Filled it up every other tank of fuel.
I also got 9mpg out of it!
In a late model Mercedes 'Sprinter', the DPF to replace new, is $7000. An actual quote from Merc dealer here in Australia. When it starts failing, the vehicle goes into 'limp' mode (limited acceleration, limited top speed). You can have them cleaned (around $400) but they'll never last as long again as the original and will always require regular cleaning.
The DEF system isn't for regenerating the DPF, it is for NOx reduction (the DPF is for particulates) - they are complimentary systems. Although ironically the need for DEFs is partly due to the shift towards lean-burn diesels to reduce particulates, which increased NOx emissions.

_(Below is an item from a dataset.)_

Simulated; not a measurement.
{"formula": "Y3Se", "space_group": "P-6m2", "property": "magnetic ground state among collinear orders", "method": {"name": "r²SCAN+rVV10", "program": "dft", "known_error": "On metals with no moment on V to Ni or in an f shell in our tests, it told rightly whether a magnet has a net moment or is an antiferromagnet in 4 of 7, gave moments to 7 of 18 that have no magnetic order, and made weak magnets' moments several times too large. Its competing phases and elements may have used any of our builds. Put on one zero, their energies agreed within 0.13 meV per atom in nine of ten, but about one magnetic run in fifty ended in another state."}, "notes": ["The moments are spins alone, and a site's is that within a sphere whose radius is about 0.4 of its atom's shortest bond.", "A label such as Y1 counts that element's sites, in the structure's order.", "r²SCAN+rVV10 can give a metal moments that are too large, or that the real one lacks, and can choose the wrong order."], "caution": "Some of these results are doubtful; see the notes after them.", "values": {"magnetic_order": "antiferromagnetic", "kind_of_order_is_decided_in_this_method": false, "net_moment_μB_per_formula_unit": 0.0, "site_moments_μB": {"Y1": [0.29, -0.29], "Y2": [0.03, -0.03]}, "list_of_orders": [{"order": "parallel spins", "energy_meV_per_magnetic_atom": 0}, {"order": "the ground state's order (spins opposed in none of the Y1–Y1 pairs at 6.48 Å and all at 9.64 Å)", "energy_meV_per_magnetic_atom": 1.3}, {"order": "spins opposed in all of the Y1–Y1 pairs at 6.48 Å and none at 9.64 Å (0.3 μB on only half of the Y)", "energy_meV_per_magnetic_atom": 34}, {"order": "no moments", "energy_meV_per_magnetic_atom": 79}]}, "structure": {"cell": {"a": 3.741, "c": 9.639}, "sites": [["Y", "1a", 0, 0, 0], ["Y", "2h", "1/3", "2/3", 0.2978], ["Se", "1b", 0, 0, 0.5]], "relaxed_in": "r²SCAN+rVV10", "starting_structure": "a calculated one from the Alexandria database"}, "ground_state": {"method": "r²SCAN+rVV10", "program": "dft", "energy_above_hull_meV_per_atom": 88}, "notes_on_the_results": {"notes": ["By their coarse meshes of k-points, the list's energies can be several meV off.", "Another structure of this formula, one from Alexandria in space group R-3m, lies 46 meV per atom below the crystal.", "The magnetic order is undecided, since the lowest states are too close to rank with confidence. One of them has a net moment of 0.8 μB per formula unit, and the values are for another. Spins are parallel out to 7.48 Å, and opposed in all of the Y1–Y1 pairs at 9.64 Å and in none at 9.90 Å. The spins form alternating (001) layers, 9.6 Å apart.", "This is the lowest state found from six collinear starts. The list's distances and energies, per magnetic atom, are from rougher runs with fewer k-points, on the structure relaxed from parallel spins. With the full k-points, and relaxed only where that promised a gain, this state lies 1.8 meV per magnetic atom below parallel spins. Relaxing this order promised next to no gain, so its structure is the one to which the parallel start relaxed. The atoms that count as magnetic here are 1/3 of the Y."]}}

The units can be combined however, but are two different systems doing two different jobs - DPF is a physical filtering process, DEF/SCR a catalytic reaction.
https://en.wikipedia.org/wiki/Diesel_exhaust_fluid
I think Chump Car was getting his acronyms mixed up which created most of the confusion - no DPF I know of uses Adblue/urea to initiate the regeneration cycle, they either burn off the accumulated soot during normal driving if the conditions are right, or inject extra fuel (like anti-lag/afterburner) to heat up the exhaust (which needs to be done manually every so often if the normal driving conditions aren't met, this is what causes a lot of failures of DPFs on passenger cars that only get driven short distances)
Or you can set it on manual and you need to pull over when the DPF readout says you need to and you idle the engine for 20mins.
All heavy trucks (semi trailers) here are fitted with the DEF system.